In a speech at Davos, President Trump emphasized the strength of the U.S. economy under his administration, promoting his policies as a model for the world. He took the opportunity to criticize the Biden administration’s approach to immigration, energy, and government size. As Trump continued his address, he was scheduled to participate in a CNBC interview later in the day.

In corporate news, Johnson & Johnson reported a strong performance for the fourth quarter of 2025, surpassing the expectations for its full-year 2026 guidance. Despite these positive results, the company’s stock saw a decline of approximately 3.5%, reflecting the market’s volatility and the pre-existing optimism priced into the stock.

Netflix encountered a rough start to the day, with its shares plummeting about 7.5%. The streaming service’s decline was prompted by the announcement of softer margin guidance and a pause on stock buybacks aimed at conserving cash for its proposed acquisition of Warner Bros Discovery. Analysts quickly responded with numerous price target cuts, even as Netflix managed to exceed profit and revenue expectations for the fourth quarter.

Meta Platforms’ recent partnership with Oklo, a nuclear power company, led Bank of America to revise its rating. The analysts upgraded Oklo from a hold to a buy and increased its price target significantly, although concerns about the company’s ability to deliver its small modular reactors lingered. In contrast, GE Vernova—which produces essential natural gas turbines catering to data centers—was suggested as a more reliable investment in this space.

Mizuho Financial Group adjusted Microsoft’s price target downwards from $640 to $620, but retained a buy rating on the stock. Their channel checks revealed strong adoption rates of artificial intelligence; however, they also noted a more tempered fiscal environment for budgets.

ServiceNow saw a price target reduction from Mizuho as well, with the new target set at $190, down from $210. The firm highlighted growing investor concerns about potential disruptions in the AI sector, which have adversely affected valuations for many software companies. The investing climate for enterprise software remains challenging, as evidenced by Salesforce experiencing a 13% decline year-to-date.

In more positive news, Bank of America raised its price target on Starbucks from $106 to $114, maintaining a buy rating, albeit without updated earnings-per-share projections.

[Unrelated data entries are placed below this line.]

Task: estimate the ML-r²SCAN+rVV10 result for melt-quenched amorphous Se0.45Sb0.35Ge0.2 (remark: a learned potential made the glass).
Answer: gravimetric density 5.21 g/cm^3

Task: estimate the ML-r2SCAN meta-GGA result for La3 O6 Pu1 [P2_1/m].
Answer: shear elastic modulus 44.7 GPa

Task: estimate the ML-r²SCAN with hybrid band edges result for Ge with an a-InTaO4 overlayer (remark: a learned potential made the glass; this method failed a lab check).
Answer: CBO (InTaO4 − Ge) 1.07 eV

Q: What does ML-r2SCAN meta-GGA give for B2 Ni3 Si6 V2 [R32]?
A: The resistivity ρ at 300 K is 36.9 μΩ cm.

Citi also provided a favorable outlook for several companies in its coverage. They raised Linde’s price target from $520 to $540, reflecting improvements in currency conditions and sales dynamics, although it noted potential tariff risks looming for the industrial gas enterprise. Similarly, DuPont’s price target went up from $47 to $50, based on positive sector trends, with Citi also expressing confidence in the company’s spinoff, Qnity Electronics, which is positioned in semiconductor packaging.